When 2002 College graduate Dan Diamond first heard that former Health and Human Services Secretary Tom Price had been using private jets to travel, he couldn't imagine it would lead to Price’s resignation.
But when his Politico coworker Rachana Pradhan told Diamond about the tip, he “knew right away” that the story was important.
“I remember the night that [Pradhan] told me, and it felt like an enormous story if we could only prove it,” Diamond said.
Using a private jet for government travel would be allowed “only when commercial options aren’t available,” according to a Politico article written by Diamond and Pradhan about the story.
Diamond and Pradhan needed to catch Price while he was either entering or exiting a private aircraft to verify the tip, which Pradhan received in May.
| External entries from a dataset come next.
Computed values

Crystal & Symmetry & System & Method & Remark & Theoretical energy band gap [eV] & lab value \\
\hline
K2MoO4 & C2/m & - & DD-r2SCANH with spin-orbit coupling & - & 8.1 & - \\
Ba₂XeO₆ & P-3m1 & - & hybrid DFT (HSE06) & - & 3.7 & - \\
CaMg2Ni9 & R-3m & - & DFT (r2SCAN) & - & 0.0 & - \\
Tl2O & P63/mmc & - & r2SCAN+rVV10 & - & 0.8 & - \\
Er₅Rh₂Te₂ & Cmce & - & r2SCAN+rVV10 & 4f levels left out & 0.0 & - \\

They spent hours tracking flight patterns and matching them against Price’s itinerary, attempting to pin down exact flights Price had made.
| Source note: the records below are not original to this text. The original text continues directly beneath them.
Crystal  Method  Remark  Electronic contribution to the dielectric constant  Static permittivity εs
SiC:H glass (38 at.% Si, 27 at.% C and 35 at.% H, density 2.136 g/cm³)  r2SCAN+rVV10  a learned potential made the glass; the alloy has partly unmixed  5.67  8.38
Calculated properties

| crystal | symmetry | functional | surface energy [J/m²] |
|---|---|---|---|
| BaTe₂F₁₀(201̄) surface | C2/c, No. 15 | r²SCAN+rVV10 | 0.3 |
| Ti₂N(012) surface | Cmcm, No. 63 | r2SCAN | 2.0 |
First-principles data

Compound; Space group; Theory; V/N [A^3/atom]
ordered Mg0.25Zn0.75O; P-43m; GAM; 12.7
RuPdNi2Ge2; P4mm; MACE-MPA-0 (machine-learned potential); 13.4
DFT results

DFT (r2SCAN) predicts that ordered MgZn0.25Cd0.75LaIn (P-43m, cubic) has a ΔE_mix vs. F-43m MgLaZnIn and F-43m MgLaCdIn of -0.007 meV atom⁻¹.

After that, they had to put in about 1000 hours of work into catching Price red-handed, a task that they said was often frustrating because of the lack of information made public by HHS. Diamond and Pradhan ended their investigation by conducting “incredibly nerve-wracking” stakeouts at airports in an attempt to spot Price entering or exiting a private jet.
“Catching him getting off the plane was probably the most crucial part of the reporting,” Diamond said.
When the two reporters got proof of Price using the private planes, the story gained national attention. Public officials began to speak out against Price, some even calling for his resignation.
Price resigned on Sept. 29, just 10 days after Diamond and Pradhan’s first article on Price’s costly behavior was published. A followup article on Sept. 21 by the duo found that Price's private flights cost taxpayers over $300,000.
In Price’s resignation letter, he wrote that he “spent forty years as both a doctor and a public servant putting people first,” adding, “I regret that the recent events have created a distraction from these important objectives.”
Reflecting back on the months of work that went into the story, Diamond said he thinks Penn prepared him well for the many failures he faced while tracking down proof of Price exiting a private jet.
Diamond believes that it was his time at Penn that taught him consistent failure should not paralyze progress.
“Penn taught me to be okay with failure,” he said.